With an average audience of nearly two million people coming to every episode of series one, Hidden Treasures of the National Trust explores one of Britain’s great cultural institutions.



Reflecting the national scale and importance of the Trust’s many properties and the passionate staff and volunteers who help care for them, the series reveals new and compelling stories about the work going on behind the scenes to conserve these incredible properties and objects for us all.



Each episode explores a different central theme, linking the houses, their histories, and collections as they undergo conservation. From graceful Georgian homes that were platforms for political power, to houses that become display cases for the curious collections of their owners and properties designed as show-homes for the English country house idyll.

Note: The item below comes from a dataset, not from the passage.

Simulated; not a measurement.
{"formula": "YCo4Sn4Ge2", "space_group": "I-42m", "property": "relaxed structure and formation energy", "method": {"name": "r²SCAN", "program": "dft", "known_error": "On magnetic metals in our tests, it missed measured formation enthalpies by 0.08 eV per atom and volumes by 2% on average. Its competing phases and elements may have used any of our builds. Put on one zero, their energies agreed within 0.13 meV per atom in nine of ten, but about one magnetic run in fifty ended in another state."}, "notes": ["A learned potential took the relaxation's first steps, and DFT finished it. No distortion of lower symmetry was looked for, except any that an order of spins or orbitals brings, so the crystal may be unstable against one.", "The values with spin–orbit coupling rest on a further run, with no atom moved and the spins started along c. All the others leave it out.", "The hull is built from a list of measured and predicted phases of these elements, in the same method. Most of those were relaxed by a learned potential and then loosely by DFT, which in a few left the potential's cell as it was.", "In our tests the cohesive energies of 22 transition metals missed by 0.4 eV per atom on average, and a compound carries its elements' errors in proportion.", "The states at the Fermi level are averaged over about 0.1 eV.", "Our list of phases has no other structure of this formula, so none was compared.", "r²SCAN puts the magnetic metals Cr, Fe and Co too low in energy beside many of their compounds, so one that has been made can seem unstable, most of all where that element is among its competing phases. In our tests, the formation energies of CoSb, Co₂P, Zr₂Co, HfCo₂, FeGe, FeSi and Cr₃Si lay about 0.1 to 0.2 eV per atom above measured ones, but those of Pt's alloys with Cr or Fe (CrPt₃, FePt, FePt₃ and Fe₃Pt) lay about as far below. r²SCAN puts grey tin, the reference for Sn, about 0.1 eV per atom too far below white tin, the metal (against the real difference in Mehl et al., arXiv:2010.07168). So a metal's formation energy can be about 0.1 eV too high for each Sn atom, as our fit to measured intermetallics also finds, with a wide scatter. That changes its energy above the hull only where elemental Sn is a competing phase."], "caution": "Some of these results are doubtful; see the notes after them.", "structure": {"cell": {"a": 6.352, "c": 9.475}, "sites": [["Y", "2a", 0, 0, 0], ["Co", "8i", 0.1805, 0.1805, 0.4307], ["Sn", "8i", 0.1771, 0.1771, 0.7055], ["Ge", "4c", 0, 0.5, 0]], "relaxed_in": "r²SCAN", "before_relaxation": {"source": "a calculated one from the Open Quantum Materials Database", "space_group": "I-42m", "cell": {"a": 6.393, "c": 9.581}, "sites": [["Y", "2a", 0, 0, 0], ["Co", "8i", 0.1797, 0.1797, 0.4313], ["Sn", "8i", 0.1773, 0.1773, 0.7067], ["Ge", "4c", 0, 0.5, 0]]}}, "values": {"formation_energy_eV_per_atom": -0.163, "energy_above_hull_meV_per_atom": 90, "cohesive_energy_eV_per_atom": 4.15, "band_gap_eV": 0.0, "states_at_fermi_level_per_eV_per_atom": 0.41, "unenhanced_sommerfeld_coefficient_mJ_per_K2_per_mol_of_atoms": 0.98, "density_g_per_cm3": 8.21, "volume_Å3_per_atom": 17.38, "magnetic_order": "ferromagnetic", "kind_of_order_is_decided_in_this_method": true, "net_moment_μB_per_formula_unit": 1.37, "formation_energy_with_spin_orbit_eV_per_atom": -0.163, "band_gap_with_spin_orbit_eV": 0.0, "states_at_fermi_level_with_spin_orbit_per_eV_per_atom": 0.41, "dimensions_of_bonding": 3, "is_polar": false, "nearest_neighbours_Å": {"Co–Ge": 2.42, "Co–Sn": 2.49, "Y–Co": 2.94}, "neighbours": {"Y": "4 Co at 2.94 Å, 4 Ge at 3.18 Å and 8 Sn (4 at 3.21 and 4 at 3.49 Å)", "Co": "2 Ge at 2.42 Å, 4 Sn (1 at 2.49, 1 at 2.60 and 2 at 2.61 Å), 2 Co at 2.64 Å and 1 Y at 2.94 Å", "Sn": "4 Co (1 at 2.49, 1 at 2.60 and 2 at 2.61 Å), 2 Ge at 3.04 Å, 5 Sn (1 at 3.18 and 4 at 3.41 Å) and 2 Y at 3.21 and 3.49 Å", "Ge": "4 Co at 2.42 Å, 4 Sn at 3.04 Å and 2 Y at 3.18 Å"}, "lowest_mixture_of_other_formulas": [{"formula": "YCo2Ge2", "space_group": "I4/mmm", "share_of_atoms": 0.455, "formation_energy_eV_per_atom": -0.557, "structure_is_from": "the Materials Project"}, {"formula": "Sn", "share_of_atoms": 0.364}, {"formula": "Co", "share_of_atoms": 0.182}], "energy_above_that_mixture_meV_per_atom": 90}, "notes_on_the_results": {"notes": ["The formation energy is relative to hcp Y (ferromagnetic in r²SCAN, unlike the real metal; the moments lower that metal by about 40 meV per Y atom), ferromagnetic fcc Co (lower in r²SCAN than its usual form), grey Sn and diamond Ge.", "DFT often gives a metal weak moments that the real one lacks, so this one's may not be real."]}, "run_times": {"relaxation_and_ground_state": ["The learned potential PET-OMat, first guess at the structure, which DFT may not use (11 atoms): 24 s on 4 vCPUs (AMD EPYC).", "r²SCAN single point, 3 runs (11 atoms): from 18 s (6×6×6 k-mesh, light settings) to 26 s (6×6×6 k-mesh, spin-polarised, light settings) on 4 vCPUs (AMD EPYC), summing to 64 s.", "r²SCAN single point, 5 runs (spin-polarised): from 24 s to 54 s (both of those: 22 atoms, 108 k-points, light settings) on 16 vCPUs (AMD EPYC), summing to 2.9 min.", "r²SCAN relaxation (11 atoms, 200 k-points, spin-polarised, 6 steps): 24 s on 16 vCPUs (AMD EPYC).", "r²SCAN single point (11 atoms, 6×6×6 k-mesh, spin-polarised, light settings): 3.8 min on 4 vCPUs (AMD EPYC).", "r²SCAN single point, 3 runs (spin-polarised, light settings): from 90 s (11 atoms, 6×6×6 k-mesh) to 4.8 min (22 atoms, 108 k-points) on 16 vCPUs (AMD EPYC), summing to 8.2 min.", "r²SCAN single point with band energies (11 atoms, 8×8×8 k-mesh, bands at 114 k-points, spin-polarised): 34 s on 16 vCPUs (AMD EPYC).", "r²SCAN single point with density of states (11 atoms, 5×5×5 k-mesh, 10×10×10 k-mesh for the density of states, spin-polarised): 16 s on 16 vCPUs (AMD EPYC).", "r²SCAN+SOC single point with density of states (11 atoms, 5×5×5 k-mesh, 10×10×10 k-mesh for the density of states): 53 s on 16 vCPUs (AMD EPYC).", "Together these used 3.9 vCPU-hours."]}}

Ranging across England and Wales, Hidden Treasures of the National Trust documents recent conservation work to tell a host of fascinating stories, including that of Jane and Mary Parminter, unmarried cousins, who in the late 18th century created a unique 16-sided house in Devon known as A La Ronde, in which to display treasures they had brought back from their Grand Tour. Their beautiful Shell Gallery is now needing urgent care.



Audiences will encounter the obelisk used to help decipher ancient Egyptian hieroglyphics, but which needs expert repairs at Kingston Lacy in Dorset to preserve it for the future, and follows the teams bringing back the bling to the grand gates of the country home of Benjamin Disraeli, the Victorian prime minister who used Hughenden Manor in Buckinghamshire in his ascent to power.


Alistair Pegg, BBC Arts commissioning editor, says: “I’m delighted to be delving behind the scenes once more at the National Trust, uncovering hidden histories of houses and their owners, secrets of the painstaking conservation carried out on beautiful objects and buildings, and the wonderful staff and volunteers who work, often unsung, across the country.”



Tarnya Cooper, Curatorial and Conservation Director at the National Trust, says: “History comes to life before you at National Trust properties. Across hundreds of places we have well over a million objects, which tell fascinating stories of the generations of people who commissioned, made and loved them.


“Looking after such diverse objects and places takes dedicated teams of people as well as expert conservators, and we hope BBC viewers will enjoy learning more about them and their work on wonderful collections ranging from must-see paintings and furniture to books and textiles to amazing architectural features.”


Hidden Treasures of the National Trust is a Blast! By The Sea production for BBC Two and BBC iPlayer.